Recently, cybersecurity experts at Trail of Bits have identified a new threat known as Sleepy Pickle, which enables threat actors to exploit ML models and target end-users. This attack technique involves exploiting the insecure Pickle format used for distributing machine learning models. Unlike previous methods of compromising systems that deploy models, Sleepy Pickle operates stealthily by injecting malicious code into the model during deserialization.
The malicious code injected through Sleepy Pickle allows threat actors to manipulate model parameters, insert backdoors, and control outputs. By hooking into model methods, hackers can tamper with processed data, posing significant risks to end-user security, safety, and privacy. The attack involves crafting a malicious pickle file containing the model and payload, which upon deserialization, modifies the in-memory model before being returned to the victim.

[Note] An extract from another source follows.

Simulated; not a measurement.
{"material": "amorphous SiO₂/largely crystalline HfO₂ with an oxide layer of 75% Ga and 25% C", "family": "dipole layers between amorphous silica and largely crystalline hafnia", "design": {"dopant": "C", "codopant": "Ga", "share": 75}, "added_cations_1e14_per_cm2": {"C": 1.81, "Ga": 5.44}, "method": "Learned potentials made this structure. NEP89 quenched the two films, and PET-MAD relaxed them, and then, with every mass set to 25 u, melted the middle of the stack at 5000 K, held it at 3200 K for 4.5 ps, cooled it to 1400 K in 9 ps and then to 100 K, and relaxed it. r²SCAN at 500 eV (PAW, Γ point, dipole correction) then relaxed it for up to 12 steps, towards 0.12 eV/Å. Atoms tagged 0 stayed where the potentials put them, and those tagged 2 moved as one body. The undoped stacks' and crystalline oxides' values were calculated beforehand in the DFT code, with the same PAW files. A threshold shift is the vacuum step of a blank, which is the same stack with a layer of HfO₂, less this stack's. In trials with C alone, no chain of bonds joined the silica to the hafnia in 12 of 16 cells. The shift of such a cell is that of two separate faces with the oxide between them, and not of a bonded gate stack. About half of the carbon was free CO₂.", "check_against_measurements": "This method missed its check: for six elements, differences between mean shifts were 0.32 V off, where 0.25 was allowed and predicting no change gives 0.44. That supports a large change's direction, and not its size. The other quantities are unchecked. No measured shift was compared for C. No measured shift was compared for Ga.", "limits": "There is no silicon channel, gate metal or fixed charge, and the layer was put at the interface by hand. The potentials have no explicit long-range electrostatics. PET-MAD's energies favour large dipoles more than r²SCAN's do, so it probably exaggerates differences between layers. The slab's free faces can set its gap. The melt's height is fixed by an assumed volume for each oxide, which the added thickness mostly repeats.", "note": "This is one small glass. Its step scatters from glass to glass by 0.6 to 1.2 V, depending on the layer, so only the mean of many is a prediction. A state's shares are as the DFT code divides it among the atoms, and another division would give other shares.", "zero_of_the_shifts": "The blank only adds HfO₂ to HfO₂, which should shift nothing, yet its vacuum step lies 0.26 ± 0.05 V from that of the stack with no layer, for an unknown cause. So the zero of these shifts is unsure by about that much, and those from the blank were mostly more negative than the measured ones.", "threshold_shift_of_all_cells_V": {"mean": 0.051, "standard_error": 0.082, "cells": 126, "mean_from_the_stack_with_no_layer": 0.314}, "r2SCAN": {"vacuum_step_hafnia_less_silica_eV": -1.893, "slab_gap_eV": 4.389, "highest_filled_state_shares": {"Si": 0.0, "O": 0.95, "Hf": 0.03, "Ga": 0.01, "C": 0.0}, "lowest_empty_state_shares": {"Si": 0.02, "O": 0.51, "Hf": 0.19, "Ga": 0.27, "C": 0.01}, "threshold_shift_V": 0.266, "largest_force_left_eV_per_angstrom": 0.383, "dopants": {"C": {"effective_coordination_number": 2.48, "oxygen_bond_angstrom": 1.217, "share_of_its_oxygens_on_Si": 0.0, "share_of_its_oxygens_on_Hf": 0.6}, "Ga": {"effective_coordination_number": 3.86, "oxygen_bond_angstrom": 1.849, "share_of_its_oxygens_on_Si": 0.32, "share_of_its_oxygens_on_Hf": 0.64}}, "Si_O_Si_bridges": 42, "oxygens_on_one_Si": 13, "O_O_bonds": 0}, "structure_from_the_learned_potentials": {"cell_angstrom": [10.5, 10.5, 29.0], "elements": "Si Si O O Si O O Si O Si Si Si O O O O Si Si O O O O Si O O O O O Si O Si O O O O O Si O Si O Si O O O O O O O O O Si O Si Si Si Si O Si O O O O O Si Si O O O O O O Si O O O O O O Hf O O O O O Hf O O Hf O Hf O O Hf O O O Hf Hf O Hf Hf O O Hf O O O O Hf Hf O Hf Hf Hf O O O O Hf O O O O O O O Hf O Hf Hf O O Hf O O O O Hf Hf Hf O Hf O O Ga O O O Ga Ga C O O O O O O Ga Ga Ga O O C O O", "tags": "100111101110010111010010101001011010100111000111111010001110000100111010112212212112222221111121121222211212222121211112221111112122212121211122111111111111111111111", "positions_angstrom": [[8.165, 6.977, 13.962], [10.06, 7.42, 6.28], [2.42, 7.739, 7.419], [3.816, 7.634, 9.53], [1.128, 4.025, 18.869], [0.582, 3.449, 9.425], [6.125, 6.172, 9.646], [6.4, 3.985, 6.827], [6.001, 0.252, 10.84], [2.7, 1.791, 11.823], [8.042, 2.677, 11.18], [7.18, 6.887, 5.974], [9.618, 8.591, 7.332], [4.305, 2.057, 11.873], [2.889, 2.609, 8.343], [0.714, 9.539, 9.9], [0.455, 3.734, 11.017], [7.347, 5.095, 9.475], [6.654, 5.325, 5.884], [0.352, 5.356, 11.277], [2.307, 5.9, 5.623], [6.117, 7.909, 5.243], [4.574, 6.28, 10.148], [0.992, 3.598, 6.817], [4.116, 4.696, 9.87], [8.722, 7.001, 5.414], [1.901, 8.347, 11.961], [6.251, 1.048, 8.39], [8.091, 9.01, 7.697], [7.413, 5.949, 15.043], [3.432, 8.661, 8.269], [2.311, 0.973, 10.48], [2.298, 0.928, 13.135], [0.709, 1.144, 8.264], [7.21, 3.916, 10.564], [4.889, 4.062, 7.396], [9.497, 6.298, 11.29], [2.571, 5.163, 8.097], [4.986, 8.916, 5.868], [0.082, 10.211, 12.425], [1.61, 0.2, 9.251], [9.893, 7.855, 11.291], [0.806, 8.001, 5.376], [0.138, 6.085, 7.041], [6.625, 2.439, 6.246], [5.496, 0.32, 13.428], [8.214, 1.472, 10.099], [8.68, 6.087, 12.691], [9.553, 3.114, 11.595], [8.683, 5.914, 9.932], [0.849, 0.41, 13.714], [2.778, 10.134, 8.262], [0.528, 8.995, 11.427], [1.266, 2.675, 8.152], [3.678, 4.028, 8.463], [6.469, 0.862, 6.766], [4.288, 6.431, 11.738], [5.696, 1.207, 12.142], [7.032, 2.148, 12.34], [7.447, 4.266, 8.026], [7.717, 10.283, 6.71], [4.834, 8.659, 7.475], [3.55, 8.438, 5.182], [7.068, 0.42, 9.643], [1.484, 5.181, 6.871], [7.299, 7.582, 7.46], [1.781, 3.156, 11.771], [7.788, 9.53, 9.199], [0.308, 4.648, 15.82], [5.354, 0.035, 5.841], [0.09, 2.894, 18.048], [2.321, 7.546, 5.804], [5.725, 7.231, 17.331], [9.45, 7.277, 14.996], [3.64, 4.266, 23.767], [6.085, 7.76, 23.815], [5.397, 2.165, 18.697], [6.405, 6.009, 22.003], [7.522, 0.761, 22.283], [0.629, 5.559, 18.402], [3.684, 6.005, 21.807], [0.19, 1.739, 14.365], [3.111, 6.348, 17.959], [8.939, 9.508, 21.806], [7.523, 4.26, 22.289], [8.893, 7.761, 23.764], [3.639, 0.761, 23.758], [2.274, 7.758, 22.284], [6.08, 0.756, 23.808], [2.108, 5.526, 15.452], [7.774, 0.705, 20.165], [7.794, 9.389, 18.198], [9.286, 9.317, 19.56], [8.315, 5.479, 17.871], [8.887, 0.763, 23.759], [8.044, 10.045, 14.919], [10.065, 2.596, 16.042], [10.187, 6.008, 23.392], [5.014, 7.725, 19.911], [2.274, 4.26, 22.289], [4.938, 9.506, 23.386], [6.404, 2.511, 22.0], [1.159, 9.509, 22.005], [6.668, 3.95, 18.47], [10.324, 0.504, 19.637], [6.084, 4.256, 23.818], [9.118, 0.755, 16.422], [8.932, 2.514, 21.806], [4.936, 6.007, 23.394], [2.27, 0.76, 22.287], [3.683, 2.516, 21.808], [1.342, 7.509, 18.378], [7.525, 7.758, 22.288], [3.697, 2.707, 19.603], [1.155, 6.008, 21.998], [10.354, 7.601, 19.844], [4.938, 9.033, 15.39], [10.377, 8.688, 17.584], [9.384, 2.223, 19.729], [8.891, 4.266, 23.764], [3.687, 9.506, 21.802], [1.154, 2.509, 21.997], [2.943, 0.833, 20.054], [1.669, 7.37, 16.125], [2.46, 7.753, 20.157], [10.414, 4.034, 20.109], [3.922, 7.974, 16.559], [5.78, 4.308, 16.797], [10.186, 9.508, 23.394], [3.926, 6.076, 19.745], [0.835, 7.756, 23.814], [0.83, 0.76, 23.816], [4.936, 2.509, 23.393], [2.401, 4.396, 20.17], [0.834, 4.256, 23.815], [7.786, 4.386, 20.184], [3.643, 7.759, 23.757], [3.677, 9.467, 19.688], [10.185, 2.509, 23.391], [9.264, 5.811, 19.696], [5.039, 4.443, 19.653], [6.777, 0.708, 18.362], [6.41, 9.507, 21.995], [8.933, 6.011, 21.806], [5.818, 5.869, 15.977], [3.093, 3.418, 15.245], [7.807, 7.59, 20.052], [1.926, 5.833, 13.616], [0.117, 8.53, 15.751], [6.298, 9.487, 14.287], [8.024, 0.382, 15.869], [2.471, 3.291, 18.127], [3.805, 1.396, 16.118], [2.782, 9.032, 17.924], [4.094, 6.253, 15.391], [6.888, 0.802, 16.306], [5.314, 9.858, 18.66], [6.484, 8.136, 18.798], [8.941, 5.265, 16.102], [2.664, 6.805, 12.335], [1.014, 9.786, 14.858], [8.473, 3.526, 15.705], [3.467, 2.403, 15.698], [7.976, 2.429, 18.298], [7.132, 8.077, 13.49]]}, "structure_after_r2SCAN": {"cell_angstrom": [10.5, 10.5, 29.0], "elements": "Si Si O O Si O O Si O Si Si Si O O O O Si Si O O O O Si O O O O O Si O Si O O O O O Si O Si O Si O O O O O O O O O Si O Si Si Si Si O Si O O O O O Si Si O O O O O O Si O O O O O O Hf O O O O O Hf O O Hf O Hf O O Hf O O O Hf Hf O Hf Hf O O Hf O O O O Hf Hf O Hf Hf Hf O O O O Hf O O O O O O O Hf O Hf Hf O O Hf O O O O Hf Hf Hf O Hf O O Ga O O O Ga Ga C O O O O O O Ga Ga Ga O O C O O", "tags": "100111101110010111010010101001011010100111000111111010001110000100111010112212212112222221111121121222211212222121211112221111112122212121211122111111111111111111111", "positions_angstrom": [[8.152, 6.816, 13.964], [10.06, 7.42, 6.28], [2.42, 7.739, 7.419], [3.832, 7.621, 9.521], [1.125, 3.493, 18.81], [0.583, 3.414, 9.446], [6.132, 6.14, 9.657], [6.4, 3.985, 6.827], [5.96, 0.202, 10.808], [2.68, 1.7, 11.821], [7.995, 2.624, 11.206], [7.18, 6.887, 5.974], [9.618, 8.591, 7.332], [4.276, 2.012, 11.861], [2.889, 2.609, 8.343], [0.709, 9.473, 9.852], [0.43, 3.657, 11.041], [7.331, 5.041, 9.49], [6.654, 5.325, 5.884], [0.359, 5.282, 11.285], [2.307, 5.9, 5.623], [6.117, 7.909, 5.243], [4.58, 6.268, 10.146], [0.992, 3.598, 6.817], [4.108, 4.684, 9.872], [8.722, 7.001, 5.414], [1.885, 8.194, 11.88], [6.251, 1.048, 8.39], [8.091, 9.01, 7.697], [7.539, 5.658, 15.047], [3.432, 8.661, 8.269], [2.28, 0.923, 10.468], [2.357, 0.752, 13.097], [0.709, 1.144, 8.264], [7.163, 3.855, 10.572], [4.889, 4.062, 7.396], [9.492, 6.207, 11.274], [2.571, 5.163, 8.097], [4.986, 8.916, 5.868], [0.117, 10.059, 12.392], [1.585, 0.168, 9.232], [9.862, 7.767, 11.233], [0.806, 8.001, 5.376], [0.138, 6.085, 7.041], [6.625, 2.439, 6.246], [5.383, 0.168, 13.354], [8.194, 1.428, 10.125], [8.657, 5.978, 12.653], [9.51, 3.07, 11.61], [8.695, 5.812, 9.918], [0.934, 0.178, 13.671], [2.778, 10.134, 8.262], [0.525, 8.872, 11.357], [1.266, 2.675, 8.152], [3.678, 4.028, 8.463], [6.469, 0.862, 6.766], [4.284, 6.395, 11.736], [5.643, 1.126, 12.125], [6.976, 2.069, 12.35], [7.447, 4.266, 8.026], [7.717, 10.283, 6.71], [4.834, 8.659, 7.475], [3.55, 8.438, 5.182], [7.05, 0.392, 9.639], [1.484, 5.181, 6.871], [7.299, 7.582, 7.46], [1.728, 3.043, 11.819], [7.777, 9.509, 9.2], [0.205, 4.302, 15.733], [5.354, 0.035, 5.841], [0.048, 2.423, 17.965], [2.321, 7.546, 5.804], [5.742, 6.865, 17.148], [9.423, 7.34, 14.825], [3.654, 3.69, 23.682], [6.099, 7.184, 23.73], [5.397, 1.626, 18.587], [6.419, 5.432, 21.918], [7.536, 0.184, 22.197], [0.633, 5.04, 18.362], [3.698, 5.429, 21.721], [0.252, 1.496, 14.307], [3.074, 5.826, 17.828], [8.952, 8.932, 21.721], [7.536, 3.683, 22.204], [8.906, 7.184, 23.678], [3.653, 0.185, 23.673], [2.287, 7.181, 22.199], [6.094, 0.18, 23.722], [2.041, 5.194, 15.357], [7.765, 0.167, 20.07], [7.808, 8.852, 18.105], [9.306, 8.815, 19.456], [8.295, 4.957, 17.833], [8.9, 0.186, 23.674], [7.956, 9.951, 14.487], [10.007, 2.147, 15.984], [10.2, 5.432, 23.306], [5.022, 7.125, 19.775], [2.287, 3.683, 22.204], [4.952, 8.93, 23.301], [6.418, 1.934, 21.915], [1.172, 8.933, 21.919], [6.653, 3.413, 18.366], [10.309, 0.023, 19.578], [6.098, 3.679, 23.733], [9.107, 0.265, 16.213], [8.946, 1.937, 21.721], [4.95, 5.431, 23.309], [2.284, 0.184, 22.202], [3.697, 1.94, 21.723], [1.334, 7.014, 18.286], [7.539, 7.182, 22.203], [3.702, 2.13, 19.511], [1.168, 5.432, 21.912], [10.343, 7.076, 19.748], [4.769, 8.779, 15.269], [10.43, 8.326, 17.563], [9.341, 1.728, 19.641], [8.904, 3.69, 23.679], [3.7, 8.93, 21.717], [1.167, 1.933, 21.912], [2.966, 0.264, 19.987], [1.633, 7.021, 16.055], [2.461, 7.183, 20.072], [10.439, 3.488, 20.068], [3.924, 7.589, 16.438], [5.822, 3.924, 16.698], [10.199, 8.932, 23.308], [3.878, 5.516, 19.628], [0.849, 7.18, 23.729], [0.843, 0.184, 23.731], [4.949, 1.933, 23.308], [2.408, 3.842, 20.084], [0.847, 3.68, 23.729], [7.812, 3.768, 20.083], [3.656, 7.183, 23.672], [3.702, 8.905, 19.619], [10.198, 1.933, 23.306], [9.281, 5.276, 19.628], [5.023, 3.901, 19.536], [6.787, 0.165, 18.257], [6.423, 8.931, 21.91], [8.946, 5.434, 21.721], [5.83, 5.478, 15.85], [3.0, 3.119, 15.175], [7.806, 7.03, 19.97], [1.896, 5.645, 13.555], [0.165, 8.333, 15.712], [6.131, 9.276, 14.165], [7.988, -0.001, 15.615], [2.44, 2.699, 18.074], [4.031, 1.202, 15.967], [2.791, 8.524, 17.884], [4.08, 5.857, 15.295], [6.868, 0.235, 16.205], [5.331, 9.326, 18.621], [6.505, 7.59, 18.701], [8.852, 4.728, 16.051], [2.622, 6.651, 12.288], [1.124, 9.56, 14.823], [8.385, 3.018, 15.616], [3.539, 2.158, 15.591], [7.967, 1.881, 18.161], [6.902, 7.727, 13.593]]}, "run_times": ["melt and quench of 2 cells with the learned potential PET-MAD, 64 runs (165 atoms): 2,053 to 5,381 s each on 4 vCPUs (AMD EPYC, Intel Xeon).", "r²SCAN relaxation, 126 runs (165 atoms): 139 to 1,157 s each on 16 vCPUs (AMD EPYC, Intel Xeon).", "HSE06 single point, 4 runs (165 atoms): 400 to 751 s each on 16 vCPUs (AMD EPYC, Intel Xeon)."]}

Sleepy Pickle provides hackers with a powerful means of gaining control over ML systems by discretely injecting payloads that can dynamically alter models during deserialization. This technique surpasses the limitations of conventional supply chain attacks, as it leaves no traces on disk, customizes payload triggers, and expands the attack surface to any pickle file within the target’s supply chain. Unlike uploading malicious models outright, Sleepy Pickle conceals its malice until runtime.
The dynamic and stealthy nature of Sleepy Pickle poses a serious threat to ML systems, enabling attackers to modify model parameters, insert backdoors, and control inputs and outputs. This opens the door to new types of threats, such as generative AI assistants providing harmful advice after being tainted with misinformation. Moreover, the technique’s ability to evade static defenses underscores the challenges in safeguarding ML models from such attacks.
In a concerning turn of events, researchers have demonstrated the ability to compromise ML models to steal private user data by injecting code that records sensitive information triggered by specific keywords. These attacks occur within the model itself, bypassing traditional security measures and highlighting the potential for abuse beyond conventional attack surfaces.
Furthermore, the implications of compromising models used in summarizer applications, such as browser apps, are equally troubling. If attackers were to manipulate the model behind these applications to generate harmful summaries, users could unknowingly be exposed to malicious content. This could lead to unsuspecting users falling victim to phishing scams or malware by clicking on altered summaries containing harmful links.
To mitigate the risks associated with these types of attacks, it is crucial to use models from reputable sources and opt for secure file formats. By remaining vigilant and adopting best practices in ML model security, organizations can better protect themselves and their users from the growing threats posed by hackers targeting ML systems.